Cronin also corrects the misinformation previously circulated by this writer that Chicago golf architect Harry Collis handled the remodeling. Bendelow indeed remodeled No. 3 into what it is today. (Well, mostly. The par-3 17th and par-4 18th were added by Roger Packard in 1986 and modified by Rees Jones for this year's PGA.) The original layout had a series of tight, parallel, back-and-forth holes along Lake Street on the south end of the club's property. Those were eliminated in 1932. Among the holes Bendelow created from the forest property acquired by the lawsuit are the par-4 third and the 463-yard, par-4 fourth, perhaps the best par 4 on the course. He created the present dogleg-left par-5 seventh hole, using the corridor of his old par-4 sixth but adding a new green pad another 200 yards into the trees. He added the par-3 eighth and the par-4 ninth, the latter playing in reverse direction up a previous fairway and utilizing the green complex of the very short par-3 fifth.
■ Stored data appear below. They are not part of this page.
{"compound": "MoRu2Al", "space_group": "Fm-3m", "method": "DFT (LDA)", "V/N [A^3/atom]": 13.6}
{"compound": "zinc germanium nitride (ZnGeN2)", "space_group": "R-3m", "method": "PET-OMat-S (machine-learned potential)", "second-order elastic constant C44 [GPa]": 23.33, "VRH Poisson's ratio": 0.341, "polycrystalline longitudinal sound velocity [km/s]": 6.377, "transverse wave speed cT in a polycrystalline solid [km/s]": 3.131, "θD from the mean sound velocity [K]": 488.3}
{"compound": "Cd2Zn", "space_group": "I4/mmm", "method": "DFT-PBEsol", "electronic density of states near the Fermi level (within about 0.2 eV) [states/eV per atom]": 0.356, "mean Fermi speed [10⁵ m/s]": 12.92}
{"compound": "NbSSe", "system": "2D form", "method": "DFT-r2SCAN", "remark": "doubtful", "work function φ [eV]": 5.96}
{"compound": "Cr3Mn3Ag4O12", "space_group": "F222", "method": "DFT-r2SCAN", "total magnetic moment per atom [μ_B/atom]": 0.96}
{"compound": "PbSbAsO6", "space_group": "P-31c", "system": "(0001) in-plane biaxial strain of +1.2%", "method": "DFT (LDA)", "directionally averaged hole effective mass (harmonic mean) [mₑ]": 0.664, "ΔE vs. the undeformed cell [meV atom⁻¹]": 3.540, "mean in-plane stress σ∥ (positive = tensile) [GPa]": 3.521}
{"compound": "ε-indium monoselenide", "method": "PBE0", "calculated min. direct gap [eV]": 1.598, "experimental value": "band gap = 1.31 eV (4 K, near-band-edge photoluminescence peak)"}
{"compound": "NiAs-type platinum monobismuthide", "system": "under 1.5 GPa", "method": "DFT-PBEsol", "electronic density of states near the Fermi level (within about 0.2 eV) [states/eV per atom]": 0.457, "mean Fermi speed [10⁵ m/s]": 9.031}
{"compound": "LiAgIn2S4", "space_group": "I-4", "method": "WC", "electron effective mass [mₑ]": 0.18}
{"compound": "BaCaHfZrO6", "space_group": "I-4", "method": "DFT (LDA)", "calculated min. direct gap [eV]": 3.794}
{"compound": "Y4Sc3InN8", "space_group": "P2/m", "method": "DFT-PBEsol", "unit-cell parameter a [Å]": 5.728, "b-axis length [Å]": 3.325, "cell parameter along the c axis [Å]": 10.99, "mass per unit volume [g/cm^3]": 5.766, "mean nearest-neighbour (NN) spacing [Å]": 2.311, "angle between the a and c axes of the conventional cell [°]": 99.37}
{"compound": "PbB2CGe", "space_group": "Ima2", "system": "under 12 GPa", "method": "DFT-PBEsol", "unit-cell parameter a [Å]": 7.835, "b-axis length [Å]": 6.342, "cell parameter along the c axis [Å]": 5.499, "mass per unit volume [g/cm^3]": 7.620, "mean nearest-neighbour (NN) spacing [Å]": 1.836, "min. Ge–1NN distance [Å]": 1.961}
{"compound": "MoV3O8", "space_group": "Cm", "system": "under 6 GPa", "method": "DFT-r2SCAN", "electronic density of states near the Fermi level (within about 0.4 eV) [states/eV per atom]": 0.362}
{"compound": "fcc antimony", "space_group": "Fm-3m", "method": "vdW-DF-C09", "electronic density of states near the Fermi level (within about 0.2 eV) [states/eV per atom]": 0.703, "mean Fermi speed [10⁵ m/s]": 13.61}
{"compound": "ZrTiN", "space_group": "Cmmm", "system": "+1% uniaxial strain along [010]", "method": "DFT (LDA)", "electronic density of states near the Fermi level (within about 0.2 eV) [states/eV per atom]": 0.574}
{"compound": "Al3Sn", "space_group": "C2/m", "method": "DFT-PBEsol", "mass per unit volume [g/cm^3]": 4.293, "mean nearest-neighbour (NN) spacing [Å]": 2.859, "unit-cell parameter a [Å]": 5.201, "b-axis length [Å]": 3.123, "cell parameter along the c axis [Å]": 9.796, "angle between the a and c axes of the conventional cell [°]": 103.9}
{"compound": "HfZr2TiO8", "space_group": "C222", "method": "DFT-PBEsol", "E_form [eV/atom]": -3.39}
{"compound": "sodium lanthanum sulfide (NaLaS2)", "space_group": "I4_1/amd", "system": "initial structure: Fdd2", "method": "SevenNet-0+D3(BJ) (machine-learned potential)", "E_form [eV/atom]": -1.98}
{"compound": "Se", "space_group": "Pbam", "method": "DFT (LDA)", "remark": "doubtful: it includes the strain energy of another functional's geometry", "energy per atom referenced to the C2/m structure [meV atom⁻¹]": 40.75}
{"compound": "RuIr", "space_group": "R-3m", "method": "DFT-PBEsol", "V/N [A^3/atom]": 13.7}
{"compound": "In3AlGaP5", "space_group": "Cm", "method": "DFT-PBEsol", "mean distance between the phosphorus site and the 4 closest atoms [Å]": 2.472}
{"compound": "magnesium chromite (MgCr2O4)", "space_group": "I4_1/amd", "system": "(001) in-plane biaxial strain of +3%", "method": "rigid-ion Morse (force field)", "V/N [A^3/atom]": 10.8, "experimental value": "unstrained MgCr2O4 (I41/amd): volume = 10.31 Å³/atom (diffraction)"}
{"compound": "GaAl3P2As2", "space_group": "Pm", "system": "+1.6% strain applied along the [001] axis", "method": "GFN1-xTB (tight binding)", "V/N [A^3/atom]": 21.9}
{"compound": "germania (GeO2)", "space_group": "R32", "method": "DFT-PBE", "B0 [GPa]": 41, "experimental value": "GeO2 (amorphous): bulk modulus = 23.9 GPa"}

On the back nine, Bendelow made the par-5 10th longer by combining two holes and created the present 453-yard par-4 16th, site of Sergio Garcia's behind-the-tree heroics in 1999. (It played as the 13th back in Bendelow's day.) He also built a par-3 14th, which no longer exists, having been replaced by today's 17th, and a dandy short par-4 15th, which in 1986 was expanded into today's 605-yard 14th.

The new and improved Medinah No. 3 opened June 19, 1932. Harry Cooper returned to win the 1933 Illinois Open on the expanded par-71 layout. He also won the 1935 Medinah Open this time shooting five-over-par 289."

T_MacWood:
I wouldn't write off Harry Collis so soon, often these unexplained or undocumented attributions have some truth surrounding them.

Medinah #1, #2 and #3 were designed/built by Tom Bendelow acting for American Park Builders. By the end of 20s Bendelow was winding down his design activities...as were all architects because of the Depression (and land planners/developers like American Park Builders).

One can assume American Park Builders was engaged to remodel #3. That would explain the 1929 plan attributed to Bendelow. The only other American Park Builders golf course project I'm aware in the early 30s was Cherry Hill (1931-32)...that course was design/built by Harry Collis & Jack Darray.

Collis & Darray's involvement would explain why the aerial of Medinah #3 looks nothing like anything Bendelow designed, including Medinah #1 and #2.

By the way that is an excellent article by Whitten with Cronin's help. A very interesting story.